From: Stan Hoeppner <stan@hardwarefreak.com>
To: Joe Landman <joe.landman@gmail.com>
Cc: Ed W <lists@wildgooses.com>,
Matt Garman <matthew.garman@gmail.com>,
Mdadm <linux-raid@vger.kernel.org>
Subject: Re: high throughput storage server?
Date: Mon, 28 Feb 2011 17:14:20 -0600 [thread overview]
Message-ID: <4D6C2C4C.5090204@hardwarefreak.com> (raw)
In-Reply-To: <4D6BC33E.7070703@gmail.com>
Joe Landman put forth on 2/28/2011 9:46 AM:
> On 02/27/2011 04:30 PM, Ed W wrote:
>
> [...]
>
>> It would appear that you can use a much lower powered system to
>> basically push jobs out to the processing machines in advance, this way
>> your bandwidth basically only needs to be:
>> size_of_job * num_machines / time_to_process_jobs
>
> This would be good. Matt's original argument suggested he needed this
> as his sustained bandwidth given the way the analysis proceeded.

#### [Exercise description]
According to the email about a high throughput storage server, what formula gives the bandwidth that is basically needed when jobs are pushed out to the processing machines in advance?

#### [Extracted records]
ML-r²SCAN shifted to the HSE06 gap predicts that Ba3ZnTiCrO9 [P63mc] has a predicted onset above band gap of 0.08 eV. ML-r²SCAN+U shifted to the HSE06 gap predicts that KPbGeF5 [C2/c, no. 15] has a predicted onset above band gap of 0.13 eV. ML-r²SCAN+rVV10 shifted to the HSE06 gap gives CH7ClVS2O6 [Pnma, no. 62] a predicted onset above band gap of 0.27 eV. ML-r²SCAN shifted to the HSE06 gap predicts that Cs3NpF7 [Cm, no. 8] has a predicted onset above band gap of 2.53 eV. ML-r²SCAN shifted to the HSE06 gap predicts that TlSnClF2 [P21/m] has a predicted onset above band gap of 0.20 eV. ML-r²SCAN+rVV10 shifted to the HSE06 gap gives Cs3NaCdBiCl3F6 [P-3, no. 147] a predicted onset above band gap of 0.22 eV. ML-r²SCAN+rVV10 shifted to the HSE06 gap predicts that Na7Pu4InSb4S16 [P21/m] has a predicted onset above band gap of 0.10 eV. ML-r²SCAN+rVV10 shifted to the HSE06 gap gives Zr2Mo7O14 [P1] a predicted onset above band gap of 0.09 eV. ML-r²SCAN+rVV10 shifted to the HSE06 gap gives PuHS6 [P-1, no. 2] a predicted onset above band gap of 0.10 eV. ML-r²SCAN+rVV10 shifted to the HSE06 gap predicts that PdFCl [P2_1/c, no. 14] has a predicted onset above band gap of 0.18 eV. ML-r²SCAN shifted to the HSE06 gap predicts that Cr2Ge3 [P-4c2] has a predicted onset above band gap of 0.20 eV. ML-r²SCAN shifted to the HSE06 gap predicts that Ba6NaZrTcN8 [R-3, no. 148] has a predicted onset above band gap of 0.12 eV. ML-r²SCAN+U shifted to the HSE06 gap gives Bi4CuO6 [R-3c, no. 167] a predicted onset above band gap of 0.13 eV. ML-r²SCAN shifted to the HSE06 gap gives Nd4Al2O9 [P2_1/c, no. 14] (remark: 4f levels left out) a predicted onset above band gap of 0.21 eV. ML-r²SCAN+U shifted to the HSE06 gap gives Cu8CoV7O32 [Fmm2, no. 42] a predicted onset above band gap of 0.09 eV. ML-r²SCAN shifted to the HSE06 gap predicts that Na2OsAsH6 [P-3m1, no. 164] has a predicted onset above band gap of 0.39 eV. ML-r²SCAN+rVV10 shifted to the HSE06 gap gives LuSH [Pmmn, no. 59] a predicted onset above band gap of 0.79 eV. ML-r²SCAN shifted to the HSE06 gap gives Ra3MgTa2O9 [P-3m1, no. 164] a predicted onset above band gap of 0.26 eV. ML-r²SCAN+rVV10 shifted to the HSE06 gap gives Sr7Li4Cl18 [Cm, no. 8] a predicted onset above band gap of 0.18 eV. ML-r²SCAN+rVV10 shifted to the HSE06 gap gives PaSeBr3 [C2/m] a predicted onset above band gap of 0.13 eV. ML-r²SCAN shifted to the HSE06 gap predicts that Cu2Zn3O4 [I-42m] has a predicted onset above band gap of 0.18 eV. ML-r²SCAN+U shifted to the HSE06 gap gives Fe9H6CO18 [P-1, no. 2] a predicted onset above band gap of 0.11 eV. ML-r²SCAN+U shifted to the HSE06 gap gives Rb8Fe3O8 [C2/m] a predicted onset above band gap of 0.26 eV. ML-r²SCAN+rVV10 shifted to the HSE06 gap predicts that SrSnSe2 [C2/c, no. 15] has a predicted onset above band gap of 0.15 eV. ML-r²SCAN+rVV10 shifted to the HSE06 gap gives SnF2 [Cc, no. 9] a predicted onset above band gap of 0.23 eV. ML-r²SCAN+U+rVV10 shifted to the HSE06 gap predicts that Y2CuF8 [C2/m, no. 12] has a predicted onset above band gap of 0.40 eV. ML-r²SCAN shifted to the HSE06 gap + spin-orbit coupling predicts that SrCdPoTe [P6_3mc, no. 186] has a predicted onset above band gap of 0.06 eV. ML-r²SCAN shifted to the HSE06 gap predicts that K2AcReN4 [Pmn2_1, no. 31] has a predicted onset above band gap of 0.23 eV. ML-r²SCAN+rVV10 shifted to the HSE06 gap gives Na2Sc2HfSe6 [C2/m] a predicted onset above band gap of 0.85 eV. ML-r²SCAN+rVV10 shifted to the HSE06 gap gives Pt2GeO6 [C2/m, no. 12] a predicted onset above band gap of 0.38 eV. ML-r²SCAN+rVV10 shifted to the HSE06 gap gives NpHO2 [Cm, no. 8] a predicted onset above band gap of 0.08 eV. ML-r²SCAN+rVV10 shifted to the HSE06 gap predicts that Rb2Na2PuNpBr8O4 [C2/m, no. 12] has a predicted onset above band gap of 0.13 eV.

ML-r²SCAN gives a (0001) slab of Al4 C3 Ga2 [P31m] a specific surface energy of 0.63 J/m^2.
ML-PBEsol gives a (110) slab of Ag6 Cd7 [I4/mmm] a specific surface energy of 0.82 J/m^2.
ML-r2SCAN+rVV10 gives the (041) surface of Ba7Te6As2Se8 [Pbam] a specific surface energy of 0.47 J/m^2.
ML-r²SCAN predicts that a (221) slab of Gd3 Li1 N4 [Pm3̄m] has a specific surface energy of 0.97 J/m^2.
ML-r²SCAN gives a (210) slab of Ge1 W1 Zr1 [Pnma] a specific surface energy of 1.99 J/m^2.
ML-PBEsol gives a (017) slab of B4 Hf2 Ta1 [Immm] a specific surface energy of 3.31 J/m^2.
ML-r²SCAN gives a (001) slab of Ni1 Sb2 Sr2 [C2/m] a specific surface energy of 0.48 J/m^2.
ML-r²SCAN predicts that a (101) slab of ordered Cd₂.₅Hg₂.₅Ir₆ [Amm2] has a specific surface energy of 1.07 J/m^2.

compound, space group, case, functional, result
(1 1 0) monoclinic P₂Te₄O₁₃ surface, #14, -, an ML model of the study of adsorption in HSE06+D4 (starting from r²SCAN's structures), HSE06-D4 adsorption energy of NH₃ -1.23 eV
(0 0 1) triclinic Mg₁₀In₃GaS₁₆ surface, #2, -, ML-r²SCAN, adsorption energy E_ads of H at the r2SCAN level 0.77 eV
(0 0 1) tetragonal Li₇SrCo₁₀Al₁₂ surface, #129, -, an ML model of the study of adsorption in HSE06+D4 (starting from r²SCAN's structures), energy of adsorption of fluorine from D4-corrected HSE06 -1.79 eV
(0001) trigonal Sc₂InN₃ surface, #164, -, ML-RPBE, ΔE_H (RPBE) -0.53 eV
Fe13Al3, Pm-3m, (100) surface, ML-RPBE, ΔE_COOH* (RPBE) -1.18 eV
(0 0 1) tetragonal Ti₄NbN₄ surface, #87, -, ML-RPBE, ΔE_N (RPBE) -2.37 eV
(1 1 0) cubic Al₁₁In₃Cu₁₆Pt₆ surface, #225, -, ML-RPBE, ΔE_CH₃* (RPBE) 0.75 eV
TaNb4N5, Immm, (105) surface, ML-RPBE, ΔE_OH* (RPBE) -1.18 eV
(2 1 0) orthorhombic ThGe surface, #62, -, ML-RPBE, ΔE_N (RPBE) -1.45 eV
CdSnAs2, I-42d, (001) surface, an ML model of the study of adsorption in HSE06 (starting from r²SCAN+rVV10's structures), ΔE_S* (HSE06) -0.09 eV
(1 1 2) orthorhombic BaMg₃Al₂ surface, #62, -, ML-r²SCAN, adsorption energy E_ads of F at the r2SCAN level -2.69 eV
Mg2Ga2O5, P21/m, (10-1) surface, ML-RPBE, ΔE_H (RPBE) 1.19 eV
(1 1 6) tetragonal Mg₄Ir₂Au surface, #139, -, an ML model of the study of adsorption in HSE06+D4 (starting from r²SCAN's structures), energy of adsorption of fluorine from D4-corrected HSE06 -1.94 eV
Ca5Ir3O12, P-62m, (10-10) surface, an ML model of the study of adsorption in HSE06+D4 (starting from r²SCAN's structures), energy of adsorption of hydrogen from D4-corrected HSE06 -1.89 eV
(0 1 0) orthorhombic HfTa₂N₄ surface, #63, -, ML-RPBE, ΔE_O (RPBE) -1.38 eV
(1 0 0) tetragonal Zr₈Si₃Tc₂Ru₄N surface, #139, -, "ML-BEEF-vdW, on RPBE's structures", BEEF-vdW oxygen adsorption energy E_ads -2.50 eV
(1 1 1) orthorhombic Nb₃Co₂Au₃ surface, #51, -, ML-RPBE, ΔE_S (RPBE) -2.38 eV
(1 1 0) tetragonal Fe₃Pt₄Pr surface, #123, -, ML-r²SCAN, adsorption energy E_ads of O at the r2SCAN level -0.86 eV
(0 0 1) tetragonal Ca₁₀Te₁₉ surface, #86, -, ML-RPBE, ΔE_N (RPBE) 1.42 eV
K2Au3Te3, R32, (10-11) surface, ML-r²SCAN, adsorption energy E_ads of H at the r2SCAN level 0.06 eV
(112̄0) rhombohedral LaYMg₁₇ surface, #160, -, ML-RPBE, ΔE_CH₃* (RPBE) 0.35 eV
(3 2 1̄) monoclinic MnVO₄ surface, #8, -, an ML model of the study of adsorption in HSE06+D4 (starting from r²SCAN's structures), HSE06-D4 adsorption energy of OH 1.23 eV
(1 0 0) orthorhombic Sr₂CeZnS₅ surface, #36, -, an ML model of the study of adsorption in HSE06 (starting from r²SCAN+rVV10's structures), ΔE_S* (HSE06) 0.09 eV
(2 1 1) tetragonal CrNb₁₁N₆ surface, #136, -, an ML model of the study of adsorption in HSE06 (starting from r²SCAN's structures), ΔE_N* (HSE06) -2.58 eV
(1 0 0) monoclinic CuHfO₃ surface, #7, -, ML-RPBE, ΔE_N (RPBE) 2.45 eV
(2 1 1) L12 PuPb₃ surface, -, -, ML-RPBE, ΔE_NH₂* (RPBE) -0.33 eV
TaTe, R-3m, (01-18) surface, an ML model of the study of adsorption in HSE06 (starting from r²SCAN's structures), ΔE_ads(OH) at the HSE06 level -0.56 eV
(1110) tetragonal CrFePt₂ surface, #119, -, an ML model of the study of adsorption in HSE06 (starting from r²SCAN's structures), ΔE_H* (HSE06) -0.62 eV
(2 0 1) tetragonal Y₄Mg₃Co surface, #123, -, ML-RPBE, ΔE_O (RPBE) -3.00 eV
Sr3Li2O6, I4/mmm, (001) surface, "ML-BEEF-vdW, on RPBE's structures", CO adsorption energy (BEEF-vdW) -0.76 eV
(0 0 1) tetragonal HfZr₂Co₃C₄ surface, #99, -, an ML model of the study of adsorption in HSE06 (starting from r²SCAN's structures), ΔE_H* (HSE06) -0.46 eV
(1 3 0) monoclinic MnZn₆Ga₂ surface, #12, -, ML-RPBE, ΔE_H (RPBE) 0.21 eV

AlCa3P3 (space group Pnma), substitutional Er impurity at the Ca site (Er_Ca)
functional: ML-HSE06 hybrid DFT
remark: further charges may be stable; 4f levels left out
(+/0) donor level above the valence band: 1.5 eV

NbSe2(0001) (P63/mmc)/RuO2(100) (P42/mnm) junction
functional: ML-r2SCAN+rVV10
remark: this method failed a lab check
ideal work of separation: 0.4 J/m²

Rb2TlInSe4 (space group I-42m), Fe on In's site
functional: ML-r2SCAN with HSE06 band edges
remark: further charges may be stable
(+/0) donor level above the valence band: 0.3 eV

VRb5F8 (space group Cmmm)
functional: ML-r2SCAN+U+rVV10
hole eff. mass: 48 m_e

PdNi3Zr4 (space group Pmm2)
functional: ML-r2SCAN meta-GGA
modulus of elasticity in shear: 35 GPa

Ho4CaN4 (space group P2/m)
functional: ML-DFT (PBEsol)
modulus of elasticity in shear: 78 GPa

BiTi4Si7 (space group I-4m2)
functional: ML-r2SCAN meta-GGA
formation enthalpy: -0.5 eV per atom

TbVO4(100) (I41/amd)/ZrO2(110) (Fm-3m) junction
functional: ML-r2SCAN+rVV10
remark: this method failed a lab check
ideal work of separation: 1.4 J/m²

monolayer BiOBr on CoSi2(111)
functional: ML-r2SCAN+rVV10
work of adhesion W_adh for rigid separation: 0.3 J/m²

Ga2BaO4 (space group Imma)
functional: ML-GW (G0W0 from r2SCAN)
predicted VBM–CBM gap: 4.8 eV

KSmS2(10-11) (R-3m)/Ge(100) (Fd-3m)
functional: ML-r2SCAN+rVV10 with HSE06 band edges
remark: 4f levels left out
VBM of KSmS2 relative to Ge: -2.3 eV

ML Sb2Te3 on an Y(10-10) electrode
functional: ML-r2SCAN+rVV10 with HSE06 band edges
remark: this method failed a lab check
barrier height ΦBn: 0.0 eV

Ba2SrCaO4 in P2/m | ML-DFT-HSE06 | predicted band gap: 3.65 eV
1L ZrNCl in contact with NiSi2(110) | ML-r²SCAN+rVV10 | work of separation without relaxation: 0.28 J m-2
Y(SH)2Br in P2_1/m, neutral vacancy on the Y sublattice (VY), Y-rich chemical potentials | ML-r²SCAN+rVV10 | E_form: 8.72 eV
amorphous As49Al40La11 oxynitride with 27% N | ML-DFT-HSE06 (remark: a learned potential made the glass) | predicted E_gap (incl. tail states): 3.80 eV
a-SiO2/a-HfO2 heterostructure with a ternary oxide interlayer of 75 cation% Sc and 25 cation% Y | ML-DFT-r2SCAN (remark: a learned potential made the glass; this method failed a lab check; the HfO2 is largely crystalline) | threshold-voltage change (ΔVTH): -0.188 V
SrPdSb in I41md, (110) surface | ML-DFT-PBEsol | work function Φ: 3.72 eV
Sr3V2S8 in C2/m | ML-r²SCAN+rVV10 | formation enthalpy: -1.61 eV atom⁻¹
Co0.58Zr0.36Cr0.06 glass | ML-DFT-r2SCAN (remark: a learned potential made the glass) | mass density: 7.75 g/cm^3
(10-14) YTaC2 surface in R-3m | ML-DFT-r2SCAN | ΔE_CH3* (r2SCAN): 0.22 eV
Na4Ti4Cl3O4F9 in P-1 | ML-DFT-r2SCAN | electron band mass: 10.7 mₑ
a-SiO2/(Be,W)Ox/a-HfO2 (interlayer with Be:W = 50:50 and 3.6×10¹⁴ cations cm⁻²) | ML-DFT-r2SCAN (remark: a learned potential made the glass; this method failed a lab check; the HfO2 is largely crystalline) | threshold-voltage change (ΔVTH): 0.010 V
Ba2GaO3F in P4/nmm | ML-DFT-r2SCAN | formation enthalpy: -2.93 eV atom⁻¹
Learned estimates of DFT results for known or invented materials (not calculations).

Crystal	Space group	System	Functional	Remark	Result
rhombohedral K<sub>2</sub>Ba<sub>2</sub>(CO<sub>3</sub>)<sub>3</sub>	R3	-	ML-r²SCAN shifted to the HSE06 gap	-	589 nm birefringence 0.068
Zr3Zn3Sn	Imm2	-	ML-r²SCAN	-	magnetic moment per atom 0.001 μB/atom
monoclinic ErCaGe	Pm	-	ML-r²SCAN	-	B/G 1.46
monoclinic CaBiF<sub>5</sub>	Cc	-	ML-r²SCAN	-	wavenumber ν̃ of the most intense IR line 287 cm^-1
rhombohedral Sr<sub>3</sub>MgPdO<sub>6</sub>	R-3c	-	ML-r²SCAN	-	lattice vibrational free energy at 298 K 28 meV/atom
orthorhombic Nb<sub>3</sub>Ni<sub>2</sub>GeRu<sub>2</sub>	Pmmm	-	ML-r²SCAN	-	reflectance (λ = 550 nm) 57.7 %
trigonal V<sub>4</sub>Ru<sub>3</sub>Pt<sub>2</sub>	P3	-	ML-r²SCAN	-	N(E<sub>F</sub>) including spin-orbit coupling 0.72 per eV per atom
tetragonal Ti<sub>2</sub>V<sub>3</sub>Mo<sub>4</sub>	P4/n	-	ML-r²SCAN	-	elastic tensor component C<sub>12</sub> 151 GPa
GaFe10Ge3MoC	C2/m	-	ML-r²SCAN	-	ρλ along the most favorable axis 18.0 ×10⁻¹⁶ Ω m²
Ca$_2$ErIrSn	P4/mmm	-	ML-r²SCAN	-	wavelength of the dip in reflectivity 467 nm
orthorhombic YCo<sub>2</sub>Ga	Pmma	-	ML-r²SCAN	-	lowest plasmon excitation energy 14.6 eV
orthorhombic Ba<sub>2</sub>BeAs<sub>2</sub>	Pnma	-	ML-HSE06	-	predicted smallest valence-to-conduction band separation at the same k-point 1.29 eV
monoclinic BaSr<sub>8</sub>Au<sub>4</sub>	C2/m	-	ML-r²SCAN	-	D<sub>calc</sub> 4.74 g/cm³
orthorhombic sodium monophosphide (NaP)	P2<sub>1</sub>2<sub>1</sub>2<sub>1</sub>	O on the P site	ML-HSE06	further charges may be stable	E<sub>c</sub> − ε(0/−) 0.81 eV
orthorhombic CaPd	Cmcm	-	ML-r²SCAN	-	Debye temperature from the mean lattice vibrational frequency 237 K
orthorhombic Cs<sub>2</sub>CePS<sub>3</sub>F<sub>2</sub>	Pnma	-	ML-r²SCAN+rVV10	-	splitting between the top valence band and the next same-spin band 0.000 eV
Pm-3m TbMg (100) on Pnma LaLuO<sub>3</sub> (100)	-	-	ML-r²SCAN+rVV10	-	interface dipole 1.06 eV
monoclinic CaSc<sub>4</sub>O<sub>7</sub>	C2/c	at a temperature of 300 K	ML-r²SCAN	-	coherence contribution to lattice thermal conductivity in percent 11.2
BaSr7PbTi7O24	R3m	-	ML-r²SCAN+U shifted to the HSE06 gap	-	589 nm birefringence 0.0081
monoclinic Ta<sub>5</sub>Al<sub>2</sub>Ga<sub>3</sub>O<sub>20</sub>	P2/c	-	ML-r²SCAN+rVV10	-	Young's modulus 280 GPa
orthorhombic SrAu<sub>10</sub>Bi	Pmmm	-	ML-r²SCAN	-	mean acoustic wave velocity 1.35 km/s
monoclinic BaSrNi	C2/m	-	ML-r²SCAN+rVV10	-	elastic tensor component C<sub>12</sub> 8 GPa
hexagonal Sc<sub>6</sub>CoTe<sub>2</sub>	P-62m	-	ML-PBEsol	-	D<sub>calc</sub> 5.12 g/cm³
orthorhombic Au<sub>2</sub>GeS<sub>3</sub>	Pnnm	-	ML-HSE06	-	predicted smallest valence-to-conduction band separation at the same k-point 1.92 eV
A fitted model's guesses:

ML-r²SCAN+rVV10 gives AcAgSeO (space group R-3m) a CBM effective mass of 0.274 m_0.

ML-r²SCAN+rVV10 gives C14H10O4Te2 (space group C2/c) a CBM effective mass of 3.0 m_0.

ML-r2SCAN meta-GGA gives PrBi2O4I (space group P4/mmm) a CBM effective mass of 0.235 m_0.

ML-r2SCAN meta-GGA predicts that monoclinic SbN2O7 (space group P2_1, no. 4) has a CBM effective mass of 8.0 m_0.

ML-r²SCAN+U gives SrMn(CO3)2 (space group P-42c) a CBM effective mass of 1.13 m_0.

ML-r²SCAN+rVV10 predicts that tetragonal CsEuBrCl2 (space group P4/mbm, no. 127) has a CBM effective mass of 0.45 m_0.

ML-r²SCAN+rVV10 predicts that Tl2Nb4O11 (space group C2) has a CBM effective mass of 1.66 m_0.

ML-r²SCAN+U gives monoclinic calcium pyrovanadate (Ca2V2O7) (space group P2_1/c, no. 14) a CBM effective mass of 12.0 m_0.

ML-r²SCAN+rVV10 gives orthorhombic BaSn2S5 (space group Pccn, no. 56) a CBM effective mass of 0.43 m_0.

ML-r2SCAN meta-GGA gives orthorhombic Na6As2PN3O6 (space group Cmc2_1, no. 36) a CBM effective mass of 0.55 m_0.

ML-r2SCAN meta-GGA gives monoclinic Nd15ScO24 (space group C2, no. 5) a CBM effective mass of 0.59 m_0.

ML-r2SCAN meta-GGA gives orthorhombic BiNb3O9 (space group C222_1, no. 20) a CBM effective mass of 1.68 m_0.

ML-r²SCAN+rVV10 predicts that monoclinic K3LuB7H9NCl7 (space group C2, no. 5) has a CBM effective mass of 1.55 m_0.

ML-r2SCAN meta-GGA gives tetragonal Hg2InAlSe4 (space group I-42m, no. 121) a CBM effective mass of 0.150 m_0.

ML-r²SCAN+rVV10 predicts that orthorhombic Li(NH3)SiH4 (space group Pnma, no. 62) has a CBM effective mass of 0.94 m_0.

ML-r²SCAN+rVV10 predicts that monoclinic PdSiSe3 (space group C2/m, no. 12) has a CBM effective mass of 0.43 m_0.

ML-r²SCAN+U predicts that orthorhombic K3V4O8(TeO3)2Cl (space group Pnnm, no. 58) has a CBM effective mass of 12.1 m_0.

ML-r2SCAN meta-GGA predicts that KH2 (space group P4/nmm) has a CBM effective mass of 0.84 m_0.

ML-r²SCAN+rVV10 predicts that orthorhombic RbHo3Te5 (space group Pnma, no. 62) has a CBM effective mass of 0.56 m_0.

ML-r²SCAN+rVV10, without spin-orbit coupling, over all directions predicts that orthorhombic LaTiSe3 (space group Pnma, no. 62) has a CBM effective mass of 1.37 m_0.

ML-r²SCAN+rVV10 gives Ca2As2O7 (space group C2/m) a CBM effective mass of 0.52 m_0.

ML-r²SCAN+U gives orthorhombic Rb2Fe2O(SbO4)2 (space group Pnma, no. 62) a CBM effective mass of 1.27 m_0.

ML-r2SCAN meta-GGA predicts that NaBiWO4(SeO4) (space group I-4) has a CBM effective mass of 1.22 m_0.

ML-r2SCAN meta-GGA gives CaCoF5 (space group P21/c) a CBM effective mass of 48 m_0.

ML-r²SCAN+U gives triclinic Li3UMn2Mo4F30 (space group P-1, no. 2) a CBM effective mass of 30 m_0.

ML-r²SCAN+rVV10 gives triclinic C11H11NO4Se (space group P-1, no. 2) a CBM effective mass of 5.3 m_0.

ML-r²SCAN, without spin-orbit coupling, over all directions gives trigonal MgAlO(AsO4) (space group P3m1, no. 156) a CBM effective mass of 0.46 m_0.

ML-r²SCAN+U gives monoclinic Tl2NiSnO6 (space group C2, no. 5) a CBM effective mass of 0.189 m_0.

ML-r2SCAN meta-GGA predicts that monoclinic Ba2PdIrO6 (space group C2/m, no. 12) has a CBM effective mass of 9.0 m_0.

ML-r²SCAN+U predicts that tetragonal NiCo2V2O8 (space group I4_1/acd, no. 142) has a CBM effective mass of 9.4 m_0.

ML-r²SCAN+rVV10 predicts that Na9Sc3SnI2Cl18 (space group P1) has a CBM effective mass of 13.7 m_0.

ML-r²SCAN+rVV10 predicts that rhombohedral MnC2S6 (space group R3, no. 146) has a CBM effective mass of 2.54 m_0.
Approximate values from a learned model for possibly hypothetical materials:

Ag3 Mg4 Pd2 (P-3m1, trigonal)
functional: ML-r²SCAN
remark: probably metallic, and in good metals electrons carry most of the heat
κ_L,min: 0.676 W/(m·K)

Al1 Au6 Hf1 (C2/m, monoclinic)
functional: ML-r²SCAN
atomization energy per atom with SOC: 4.27 eV/atom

#### [Answer below]
size_of_job * num_machines / time_to_process_jobs